Reproduce precisely the lines between the start of the data below and the line with "A neutral Sn-on-Se", both included.

-------- Provided data --------

Relaxed structures: NbSnS2Se2

One point defect at a time was put into NbSnS2Se2: Sn-on-Se antisite (next to 3 Nb); S-on-Sn antisite; S interstitial. The perfect cell has 24 atoms. Its lattice was held, and the atoms relaxed.

A neutral Sn-on-Se antisite (next to 3 Nb) in NbSnS2Se2 (P3m1), 24-atom cell, relaxed in PBE+D3(BJ) (VASP):
{"group": "P3m1", "cell": {"a": 7.148, "c": 11.765}, "sites": [["Nb", "1c", "2/3", "1/3", 0.4881], ["Nb", "3d", 0.1909, 0.3818, 0.4939], ["S", "1b", "1/3", "2/3", 0.357], ["S", "1b", "1/3", "2/3", 0.8589], ["S", "3d", 0.3223, 0.1611, 0.385], ["S", "3d", 0.3253, 0.1627, 0.8515], ["Se", "1a", 0, 0, 0.1305], ["Se", "3d", 0.006, 0.503, 0.1336], ["Se", "3d", 0.5035, 0.007, 0.6378], ["Sn", "1a", 0, 0, 0.6958], ["Sn", "1c", "2/3", "1/3", 0.9988], ["Sn", "3d", 0.167, 0.334, 0.9885]]}

A neutral S-on-Sn antisite in NbSnS2Se2 (P3m1), 24-atom cell, relaxed in PBE+D3(BJ) (VASP):
{"group": "P3m1", "cell": {"a": 7.148, "c": 11.765}, "sites": [["Nb", "1a", 0, 0, 0.4947], ["Nb", "3d", 0.0009, 0.5004, 0.4941], ["S", "1a", 0, 0, 0.0125], ["S", "1c", "2/3", "1/3", 0.3716], ["S", "1c", "2/3", "1/3", 0.8654], ["S", "3d", 0.1587, 0.3174, 0.8697], ["S", "3d", 0.1667, 0.3334, 0.3736], ["Se", "1b", "1/3", "2/3", 0.1351], ["Se", "1b", "1/3", "2/3", 0.6345], ["Se", "3d", 0.3219, 0.161, 0.1352], ["Se", "3d", 0.3336, 0.1668, 0.6331], ["Sn", "3d", 0.0047, 0.5024, 0.9896]]}

A neutral S interstitial in NbSnS2Se2 (P3m1), 24-atom cell, relaxed in PBE+D3(BJ) (VASP):
25
Lattice="3.5742 -6.1906 0 -7.1483 0 0 0 0 -11.7651" pbc="T T T"
Sn -0.076 -0.171 -11.527
Sn -1.851 -3.254 -11.442
Sn 1.748 -3.237 -11.427
Sn -3.638 -0.159 -11.441
S -3.628 -4.299 -9.968
S -5.431 -1.169 -9.968
S -1.809 -1.164 -9.961
S -0.04 -4.273 -9.929
Se -1.714 -5.207 -7.615
Se -3.429 -2.059 -7.376
Se 1.909 -5.215 -7.349
Se 0.119 -2.075 -7.34
Nb -5.168 -3.132 -5.86
Nb -0.168 -6.025 -5.814
Nb -1.658 -3.442 -5.836
Nb -3.286 -6.12 -5.747
S -1.795 -1.116 -4.816
S 0.148 -4.1 -4.339
S -3.418 -3.94 -4.332
S -5 -1.153 -4.328
Se -0.287 -0.46 -3.335
Se -1.843 -5.32 -1.43
Se 1.64 -5.262 -1.388
Se -3.614 -2.207 -1.38
S -0.056 -2.322 -1.184

Relaxed surfaces of ThS (Fm-3m)

Miller indices refer to the conventional cell with roughly a = 5.7 Å. A slab's termination, or an adsorbate's site, needn't be the most stable one. Unless it was free, the lattice is the bulk crystal's, which may come from another functional.

A (100) slab (5 S and 5 Th atoms), relaxed in r2SCAN:
10
Lattice="4.0468 0 0 0 4.0468 0 0 0 27.0661" pbc="T T F"
S 2.023 2.023 7.604
Th 0 0 7.99
Th 2.023 2.023 10.618
S 0 0 10.72
Th 0 0 13.533
S 2.023 2.023 13.533
S 0 0 16.346
Th 2.023 2.023 16.448
Th 0 0 19.077
S 2.023 2.023 19.462

A (100) slab with O added as an adsorbate (1 O, 12 S and 12 Th atoms), relaxed in RPBE with the first 16 atoms held:
25
Lattice="8.1272 0 0 0 8.1272 0 0 0 21.3668" pbc="T T F"
S 2.032 2.032 6.383
S 6.095 2.032 6.383
S 2.032 6.095 6.383
S 6.095 6.095 6.383
Th 0 0 6.712
Th 4.064 0 6.712
Th 0 4.064 6.712
Th 4.064 4.064 6.712
S 0 0 9.433
S 4.064 0 9.433
Th 2.032 2.032 9.433
Th 6.095 2.032 9.433
S 0 4.064 9.433
S 4.064 4.064 9.433
Th 2.032 6.095 9.433
Th 6.095 6.095 9.433
Th 4.064 4.249 12.134
Th 4.064 7.942 12.134
S 2.347 2.032 12.232
S 5.78 2.032 12.232
Th 0 0.263 12.38
Th 0 3.8 12.38
S 1.902 6.095 12.536
S 6.225 6.095 12.536
O 0 2.032 13.692

A (100) slab with O added as an adsorbate (1 O, 12 S and 12 Th atoms), relaxed in RPBE with the first 16 atoms held:
25
Lattice="8.1272 0 0 0 8.1272 0 0 0 21.3668" pbc="T T F"
S 2.032 2.032 6.383
S 6.095 2.032 6.383
S 2.032 6.095 6.383
S 6.095 6.095 6.383
Th 0 0 6.712
Th 4.064 0 6.712
Th 0 4.064 6.712
Th 4.064 4.064 6.712
S 0 0 9.433
S 4.064 0 9.433
Th 2.032 2.032 9.433
Th 6.095 2.032 9.433
S 0 4.064 9.433
S 4.064 4.064 9.433
Th 2.032 6.095 9.433
Th 6.095 6.095 9.433
Th 4.064 0 12.142
Th 0 4.063 12.142
Th 4.064 4.063 12.129
S 2.068 2.068 12.426
S 6.059 2.068 12.426
S 2.068 6.059 12.427
S 6.059 6.059 12.427
Th 0 0 12.713
O 0 0.001 14.616

A (100) slab (12 S and 12 Th atoms), relaxed in RPBE with the first 16 atoms held:
24
Lattice="8.1272 0 0 0 8.1272 0 0 0 21.3668" pbc="T T F"
S 2.032 2.032 6.383
S 6.095 2.032 6.383
S 2.032 6.095 6.383
S 6.095 6.095 6.383
Th 0 0 6.712
Th 4.064 0 6.712
Th 0 4.064 6.712
Th 4.064 4.064 6.712
S 0 0 9.433
S 4.064 0 9.433
Th 2.032 2.032 9.433
Th 6.095 2.032 9.433
S 0 4.064 9.433
S 4.064 4.064 9.433
Th 2.032 6.095 9.433
Th 6.095 6.095 9.433
Th 4.064 -0.001 12.14
Th 0 4.066 12.14
Th 4.064 4.064 12.14
Th 0 8.125 12.14
S 2.031 2.032 12.494
S 6.096 2.032 12.494
S 2.032 6.095 12.493
S 6.095 6.095 12.493

Relaxed structures: SrMgZn

Films of SrMgZn were cut with (001), (100) or (101) faces. Each has the bulk's composition, and bare surfaces. Indices refer to the conventional cell of the ordered crystal (P4/nmm). The in-plane lattice was held at the bulk's, and all atoms relaxed.

SrMgZn (P4/nmm), relaxed in PBEsol:
{"group": "P4/nmm", "origin": 2, "cell": {"a": 4.526, "c": 7.971}, "sites": [["Mg", "2a", 0.25, 0.75, 0], ["Sr", "2c", 0.25, 0.25, 0.655], ["Zn", "2c", 0.25, 0.25, 0.2194]]}

SrMgZn (P4/nmm), relaxed in r2SCAN+rVV10+SOC:
{"group": "P4/nmm", "origin": 2, "cell": {"a": 4.568, "c": 7.96}, "sites": [["Mg", "2a", 0.25, 0.75, 0], ["Sr", "2c", 0.25, 0.25, 0.6555], ["Zn", "2c", 0.25, 0.25, 0.2172]]}

The (001) surface of SrMgZn (P4/nmm), 8.0 Å film, relaxed in r2SCAN:
6
Lattice="4.5884 0 0 0 4.5884 0 0 0 18.5279" pbc="T T F"
Sr 0 2.294 6.525
Zn 2.294 0 7.555
Mg 0 0 9.264
Mg 2.294 2.294 9.264
Zn 0 2.294 10.973
Sr 2.294 0 12.003

The (001) surface of SrMgZn (P4/nmm), 8.0 Å film, relaxed in PBEsol:
6
Lattice="4.526 0 0 0 4.526 0 0 0 18.5279" pbc="T T F"
Sr 0 2.263 6.527
Zn 2.263 0 7.529
Mg 0 0 9.264
Mg 2.263 2.263 9.264
Zn 0 2.263 10.999
Sr 2.263 0 12

The (001) surface of SrMgZn (P4/nmm), 8.0 Å film, relaxed in r2SCAN+rVV10+SOC:
6
Lattice="4.568 0 0 0 4.568 0 0 0 18.5279" pbc="T T F"
Sr 0 2.284 6.516
Zn 2.284 0 7.557
Mg 0 0 9.264
Mg 2.284 2.284 9.264
Zn 0 2.284 10.97
Sr 2.284 0 12.012

The (100) surface of SrMgZn (P4/nmm), 9.0 Å film, relaxed in r2SCAN:
12
Lattice="4.5884 0 0 0 8.0006 0 0 0 19.7709" pbc="T T F"
Sr 0 5.245 6.451
Mg 2.294 0.211 6.589
Zn 0 1.862 6.75
Zn 2.294 6.244 8.61
Sr 2.294 2.818 8.818
Mg 0 7.972 8.814
Mg 2.294 0.029 10.957
Sr 0 5.182 10.953
Zn 0 1.756 11.161
Zn 2.294 6.139 13.021
Mg 0 7.789 13.182
Sr 2.294 2.756 13.32

The (100) surface of SrMgZn (P4/nmm), 9.0 Å film, relaxed in PBEsol:
12
Lattice="4.526 0 0 0 7.9704 0 0 0 19.7709" pbc="T T F"
Sr 0 5.219 6.512
Mg 2.263 0.202 6.608
Zn 0 1.904 6.783
Zn 2.263 6.199 8.64
Sr 2.263 2.814 8.843
Mg 0 7.947 8.821
Mg 2.263 0.023 10.95
Sr 0 5.157 10.928
Zn 0 1.771 11.131
Zn 2.263 6.067 12.988
Mg 0 7.768 13.163
Sr 2.263 2.751 13.259

The (100) surface of SrMgZn (P4/nmm), 9.0 Å film, relaxed in r2SCAN+rVV10+SOC:
12
Lattice="4.568 0 0 0 7.9599 0 0 0 19.7709" pbc="T T F"
Sr 0 5.214 6.449
Mg 2.284 0.216 6.582
Zn 0 1.858 6.761
Zn 2.284 6.215 8.611
Sr 2.284 2.809 8.825
Mg 0 7.934 8.816
Sr 0 5.151 10.946
Mg 2.284 0.026 10.955
Zn 0 1.745 11.16
Zn 2.284 6.102 13.01
Mg 0 7.744 13.189
Sr 2.284 2.746 13.322

The (101) surface of SrMgZn (P4/nmm), 7.9 Å film, relaxed in r2SCAN:
12
Lattice="9.2226 0 0 0 4.5884 0 0 0 20.632" pbc="T T F"
Zn 6.863 0 6.897
Mg 8.059 2.294 7.631
Sr 4.644 2.294 7.698
Sr 1.238 0 8.802
Mg 7.061 0 9.595
Zn 4.273 0 10.245
Zn 8.616 2.294 10.387
Mg 5.828 2.294 11.037
Sr 2.429 2.294 11.83
Sr 8.244 0 12.934
Mg 4.83 0 13.001
Zn 6.026 2.294 13.735

The (101) surface of SrMgZn (P4/nmm), 7.9 Å film, relaxed in PBEsol:
12
Lattice="9.1658 0 0 0 4.526 0 0 0 20.632" pbc="T T F"
Zn 6.706 0 6.856
Mg 8.013 2.263 7.556
Sr 4.575 2.263 7.774
Sr 1.234 0 8.814
Mg 7.008 0 9.555
Zn 4.234 0 10.29
Zn 8.575 2.263 10.342
Mg 5.801 2.263 11.077
Sr 2.409 2.263 11.818
Sr 8.234 0 12.858
Mg 4.796 0 13.076
Zn 6.103 2.263 13.776

The (101) surface of SrMgZn (P4/nmm), 7.9 Å film, relaxed in r2SCAN+rVV10+SOC:
12
Lattice="9.177 0 0 0 4.568 0 0 0 20.632" pbc="T T F"
Zn 6.817 0 6.898
Mg 8.035 2.284 7.617
Sr 4.615 2.284 7.708
Sr 1.242 0 8.804
Mg 7.028 0 9.589
Zn 4.251 0 10.253
Zn 8.574 2.284 10.379
Mg 5.797 2.284 11.043
Sr 2.406 2.284 11.828
Sr 8.21 0 12.924
Mg 4.79 0 13.015
Zn 6.008 2.284 13.734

--------

**Task solution**.
Relaxed structures: NbSnS2Se2

One point defect at a time was put into NbSnS2Se2: Sn-on-Se antisite (next to 3 Nb); S-on-Sn antisite; S interstitial. The perfect cell has 24 atoms. Its lattice was held, and the atoms relaxed.

A neutral Sn-on-Se antisite (next to 3 Nb) in NbSnS2Se2 (P3m1), 24-atom cell, relaxed in PBE+D3(BJ) (VASP):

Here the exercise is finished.